Limitations Of The Interview



Limitations Of The Interview

Interviews

A selection procedure designed to predict future job performance on the basis of applicants' oral responses to oral inquiries. In general, interviews have the following weaknesses:

1. validity of the interview is relatively low

2. reliability of the interview is also low

3. stereotyping by interviewers, in general, may lead to adverse impact against minorities

4. the subjective nature of this procedure may allow bias such as favoritism and politics to enter into the selection process

5. this procedure is not standardized.

6. not useful when large numbers of applicants must be evaluated and/or selected

Interviews are conversations whereby a candidate interacts with one or more people who assess the candidate and, in a selection interview, decide on whether this person should be offered a job.

Such interviews typically last 15 to 60 minutes although they can be shorter or longer.

Interview structure

The structure of an interview is based on the degree of control exerted by the interviewer as to the predictability of what questions are asked and what information is sought. When there is specific informational needs, then a more structured approach may be used.

* Unstructured interviews are unplanned, non-directed, uncontrolled, unformatted, bilateral communications and flexible. They require skills in questioning and probing.

* Semi-structured interviews are pre-scheduled, directed but flexible, major topic areas are controlled and there is a focused flow.

* Structured interviews are pre-planned, interviewer directed, standardised, pre-formatted and inflexible. They have a full structure and use highly-designed, closed questions. They assume a consistent format will get consistent responses.

Interview types

There are four common type of selection interview:

* Situational interviews use situation-specific questions based on job and look at hypothetical performance. They are conducted by specialists: psychologists or trained people.

* Job-related interviews ask about past behaviour on job. They are typically conducted by HR or managers.

* Psychological interviews assess personality traits. They are conducted by work/organizational psychologists.

* Competency interviews widen psychological interviews to include competencies such as interpersonal skills, leadership and other identified key competencies.

Interviews may involve a varying number of people. One-to-one interviews are common, although there are benefits for using multiple interviewers, for example where one person asks the questions and the other observes in a more detached 'third person' position. This objective position can look for body language and other subtleties which the person questioning may miss.

Behavioral interviews

Behavioral interviews assume that past behaviour is likely to predict future behaviour, and the more evidence there is of a previous pattern then the more likely it is that it will be repeated in the future.

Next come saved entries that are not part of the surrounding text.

* YPd3/AlGaN2(10-10): ML-r2SCAN with HSE06 band edges (remark: this method failed a lab check) electron barrier 1.99 eV
* LaPd5/diamond(001): ML-r2SCAN with HSE06 band edges (remark: this method failed a lab check) electron barrier 4.22 eV
* TiRe/GaN(0001): ML-r2SCAN with HSE06 band edges (remark: this method failed a lab check) electron barrier 0.30 eV
* ScB12/O-terminated diamond(110): ML-r2SCAN with HSE06 band edges (remark: this method failed a lab check) electron barrier 3.07 eV
* PdGa/H-terminated diamond(110): ML-r2SCAN with HSE06 band edges (remark: this method failed a lab check) electron barrier 4.91 eV
* Cr/Ge(110): ML-r2SCAN with HSE06 band edges (remark: this method failed a lab check) electron barrier 0.46 eV
* AgZn/AlN(10-10): ML-r2SCAN with HSE06 band edges (remark: this method failed a lab check) electron barrier 2.88 eV
* ScIr2/Si(110): ML-r2SCAN with HSE06 band edges (remark: this method failed a lab check) electron barrier 0.54 eV
* ZrZn2/Si(110): ML-r2SCAN with HSE06 band edges (remark: this method failed a lab check) electron barrier 0.32 eV
* Nb3Sb/AlGaN2(10-10): ML-r2SCAN with HSE06 band edges (remark: this method failed a lab check) electron barrier 1.75 eV
* NiSi2 on ZnO(10-10): ML-r2SCAN with HSE06 band edges (remark: this method failed a lab check) electron barrier -0.12 eV
* Hf on AlGaN2(0001): ML-r2SCAN with HSE06 band edges (remark: this method failed a lab check) electron barrier 1.37 eV
* Zr5Ge3/diamond(111): ML-r2SCAN with HSE06 band edges (remark: this method failed a lab check) electron barrier 4.00 eV
* Sc/GaN(0001): ML-r2SCAN with HSE06 band edges (remark: this method failed a lab check) electron barrier 1.24 eV
* ZrRu/Si(110): ML-r2SCAN with HSE06 band edges (remark: this method failed a lab check) electron barrier 0.37 eV
* TaB2/GaN(10-10): ML-r2SCAN with HSE06 band edges (remark: this method failed a lab check) electron barrier 0.62 eV
* CrB/Cd2SeTe(001): ML-r2SCAN with HSE06 band edges (remark: this method failed a lab check) electron barrier -0.01 eV
* ScCu2Ga on AlGaAs2(001): ML-r2SCAN with HSE06 band edges (remark: this method failed a lab check) electron barrier 0.59 eV
* Ta2C on GaAs(001): ML-r2SCAN with HSE06 band edges (remark: this method failed a lab check) electron barrier 0.48 eV
* VAu2 on InAlAs2(110): ML-r2SCAN with HSE06 band edges (remark: this method failed a lab check) electron barrier 0.66 eV
* Sr5Ge3/β-Ga2O3(001): ML-r2SCAN with HSE06 band edges (remark: this method failed a lab check) electron barrier 0.05 eV
* ErAu/GaAs(110): ML-r2SCAN with HSE06 band edges (remark: this method failed a lab check; 4f levels left out) electron barrier 0.46 eV
* NbPt2 on CdS(000-1): ML-r2SCAN with HSE06 band edges (remark: this method failed a lab check) electron barrier 0.54 eV
* YSe on Si(111): ML-r2SCAN with HSE06 band edges (remark: this method failed a lab check) electron barrier 0.51 eV
* CaAu5/Ge(110): ML-r2SCAN with HSE06 band edges (remark: this method failed a lab check) electron barrier 0.61 eV
* YGa/N-terminated diamond(001): ML-r2SCAN with HSE06 band edges (remark: this method failed a lab check) electron barrier 3.43 eV
* Ti2Ga/Ge(001): ML-r2SCAN with HSE06 band edges (remark: this method failed a lab check) electron barrier 0.49 eV
* PdCu/InP(001): ML-r2SCAN with HSE06 band edges (remark: this method failed a lab check) electron barrier 0.38 eV
* YPd3/Si(001), with Al segregation: ML-r2SCAN with HSE06 band edges (remark: this method failed a lab check) electron barrier 0.54 eV
* Yb/α-Ga2O3(0001): ML-r2SCAN with HSE06 band edges (remark: this method failed a lab check) electron barrier -0.08 eV
* Ta2Ni/SiGe(001): ML-r2SCAN with HSE06 band edges (remark: this method failed a lab check) electron barrier 0.64 eV
* MoNi4 on GaN(0001): ML-r2SCAN with HSE06 band edges (remark: this method failed a lab check) electron barrier 1.17 eV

The interview is developed with Job Analysis and Critical Incident Technique of effective and ineffective performance, through which a range of 'performance dimensions' are devised that indicate critical categories and which provide basis for detailed question themes.

The interviewer then pays particular attention to past behaviours in critical categories and also probes for motivations behind behaviours.

Variations include Behavioral Patterned Description Interviews (BPDIs), Behavioral Events Interviews and Criterion Referenced ...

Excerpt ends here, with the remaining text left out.